- [Task brief]: Which lines of the entries below run from the one holding "0.2 eV 1.396" to the one holding "slab, ≈7-Å-thick layer", inclusive? Set down exactly those lines and no others.

- [Dataset entries]:
----------

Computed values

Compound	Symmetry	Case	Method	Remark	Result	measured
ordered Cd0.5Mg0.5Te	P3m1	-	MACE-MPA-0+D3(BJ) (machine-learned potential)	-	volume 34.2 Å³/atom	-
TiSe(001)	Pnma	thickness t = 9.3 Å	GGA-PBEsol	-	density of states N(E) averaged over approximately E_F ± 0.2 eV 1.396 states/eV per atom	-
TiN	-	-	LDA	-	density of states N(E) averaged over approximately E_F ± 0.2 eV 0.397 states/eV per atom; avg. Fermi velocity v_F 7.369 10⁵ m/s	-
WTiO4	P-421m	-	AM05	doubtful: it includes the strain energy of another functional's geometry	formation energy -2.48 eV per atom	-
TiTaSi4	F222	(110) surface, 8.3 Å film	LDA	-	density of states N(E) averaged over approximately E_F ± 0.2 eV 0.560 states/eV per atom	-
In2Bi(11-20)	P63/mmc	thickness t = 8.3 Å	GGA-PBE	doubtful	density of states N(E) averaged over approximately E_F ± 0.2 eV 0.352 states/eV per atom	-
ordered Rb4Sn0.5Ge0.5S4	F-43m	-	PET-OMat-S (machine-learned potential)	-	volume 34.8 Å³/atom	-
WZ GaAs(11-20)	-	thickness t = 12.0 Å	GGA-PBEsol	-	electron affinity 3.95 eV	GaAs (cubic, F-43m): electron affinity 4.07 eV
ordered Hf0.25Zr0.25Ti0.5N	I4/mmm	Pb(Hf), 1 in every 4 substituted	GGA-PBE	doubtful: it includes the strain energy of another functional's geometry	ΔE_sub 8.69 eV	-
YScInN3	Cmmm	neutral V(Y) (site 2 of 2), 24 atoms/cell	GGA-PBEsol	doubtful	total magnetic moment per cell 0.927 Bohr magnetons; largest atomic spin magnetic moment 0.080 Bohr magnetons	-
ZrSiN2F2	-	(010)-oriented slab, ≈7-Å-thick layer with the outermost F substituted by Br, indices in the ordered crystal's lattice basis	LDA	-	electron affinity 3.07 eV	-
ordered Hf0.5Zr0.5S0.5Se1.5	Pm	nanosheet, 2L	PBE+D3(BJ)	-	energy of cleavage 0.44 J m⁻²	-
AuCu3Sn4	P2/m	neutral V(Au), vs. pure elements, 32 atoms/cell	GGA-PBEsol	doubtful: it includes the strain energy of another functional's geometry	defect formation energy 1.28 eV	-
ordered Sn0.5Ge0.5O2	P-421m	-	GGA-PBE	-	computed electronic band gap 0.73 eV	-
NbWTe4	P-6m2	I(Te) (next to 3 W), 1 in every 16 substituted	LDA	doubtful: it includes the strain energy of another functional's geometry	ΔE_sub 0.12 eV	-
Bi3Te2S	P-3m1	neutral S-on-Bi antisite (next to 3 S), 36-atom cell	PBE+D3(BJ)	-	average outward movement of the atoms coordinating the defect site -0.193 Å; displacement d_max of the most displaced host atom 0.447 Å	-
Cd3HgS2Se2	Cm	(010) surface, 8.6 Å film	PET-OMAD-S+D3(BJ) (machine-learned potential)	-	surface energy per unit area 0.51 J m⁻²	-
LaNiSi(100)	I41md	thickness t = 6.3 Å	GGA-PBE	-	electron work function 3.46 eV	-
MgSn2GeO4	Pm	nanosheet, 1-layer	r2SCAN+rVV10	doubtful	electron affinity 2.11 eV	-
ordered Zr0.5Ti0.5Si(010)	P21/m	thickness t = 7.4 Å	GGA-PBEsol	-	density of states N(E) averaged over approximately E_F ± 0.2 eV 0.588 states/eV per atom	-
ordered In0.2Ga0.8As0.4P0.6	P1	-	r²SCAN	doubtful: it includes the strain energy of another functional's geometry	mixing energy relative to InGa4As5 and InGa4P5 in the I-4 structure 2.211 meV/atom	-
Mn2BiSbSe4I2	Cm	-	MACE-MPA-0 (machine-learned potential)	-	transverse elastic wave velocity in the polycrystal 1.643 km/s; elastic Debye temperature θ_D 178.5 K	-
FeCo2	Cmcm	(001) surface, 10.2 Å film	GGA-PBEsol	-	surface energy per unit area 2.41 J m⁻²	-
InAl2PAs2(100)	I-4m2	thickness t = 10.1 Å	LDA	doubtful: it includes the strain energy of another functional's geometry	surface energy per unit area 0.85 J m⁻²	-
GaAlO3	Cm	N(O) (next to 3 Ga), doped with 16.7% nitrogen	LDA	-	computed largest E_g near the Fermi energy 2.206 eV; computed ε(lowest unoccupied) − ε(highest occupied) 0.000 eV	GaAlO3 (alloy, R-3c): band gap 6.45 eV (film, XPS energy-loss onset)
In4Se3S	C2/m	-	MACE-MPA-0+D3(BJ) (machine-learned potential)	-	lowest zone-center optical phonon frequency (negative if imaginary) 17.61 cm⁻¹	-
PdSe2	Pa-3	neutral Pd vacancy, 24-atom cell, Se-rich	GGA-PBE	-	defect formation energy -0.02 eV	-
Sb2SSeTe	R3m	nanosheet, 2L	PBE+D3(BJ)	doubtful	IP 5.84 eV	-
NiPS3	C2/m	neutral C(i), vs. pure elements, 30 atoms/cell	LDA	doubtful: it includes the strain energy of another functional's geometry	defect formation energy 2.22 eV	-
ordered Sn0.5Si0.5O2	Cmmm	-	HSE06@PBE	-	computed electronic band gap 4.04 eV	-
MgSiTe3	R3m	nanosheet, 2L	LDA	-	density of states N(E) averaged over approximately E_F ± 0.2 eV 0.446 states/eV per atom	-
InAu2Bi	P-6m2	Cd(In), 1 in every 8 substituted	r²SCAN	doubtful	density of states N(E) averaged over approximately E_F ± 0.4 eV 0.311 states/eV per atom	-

----------

- [Written answer]:
TiSe(001)	Pnma	thickness t = 9.3 Å	GGA-PBEsol	-	density of states N(E) averaged over approximately E_F ± 0.2 eV 1.396 states/eV per atom	-
TiN	-	-	LDA	-	density of states N(E) averaged over approximately E_F ± 0.2 eV 0.397 states/eV per atom; avg. Fermi velocity v_F 7.369 10⁵ m/s	-
WTiO4	P-421m	-	AM05	doubtful: it includes the strain energy of another functional's geometry	formation energy -2.48 eV per atom	-
TiTaSi4	F222	(110) surface, 8.3 Å film	LDA	-	density of states N(E) averaged over approximately E_F ± 0.2 eV 0.560 states/eV per atom	-
In2Bi(11-20)	P63/mmc	thickness t = 8.3 Å	GGA-PBE	doubtful	density of states N(E) averaged over approximately E_F ± 0.2 eV 0.352 states/eV per atom	-
ordered Rb4Sn0.5Ge0.5S4	F-43m	-	PET-OMat-S (machine-learned potential)	-	volume 34.8 Å³/atom	-
WZ GaAs(11-20)	-	thickness t = 12.0 Å	GGA-PBEsol	-	electron affinity 3.95 eV	GaAs (cubic, F-43m): electron affinity 4.07 eV
ordered Hf0.25Zr0.25Ti0.5N	I4/mmm	Pb(Hf), 1 in every 4 substituted	GGA-PBE	doubtful: it includes the strain energy of another functional's geometry	ΔE_sub 8.69 eV	-
YScInN3	Cmmm	neutral V(Y) (site 2 of 2), 24 atoms/cell	GGA-PBEsol	doubtful	total magnetic moment per cell 0.927 Bohr magnetons; largest atomic spin magnetic moment 0.080 Bohr magnetons	-
ZrSiN2F2	-	(010)-oriented slab, ≈7-Å-thick layer with the outermost F substituted by Br, indices in the ordered crystal's lattice basis	LDA	-	electron affinity 3.07 eV	-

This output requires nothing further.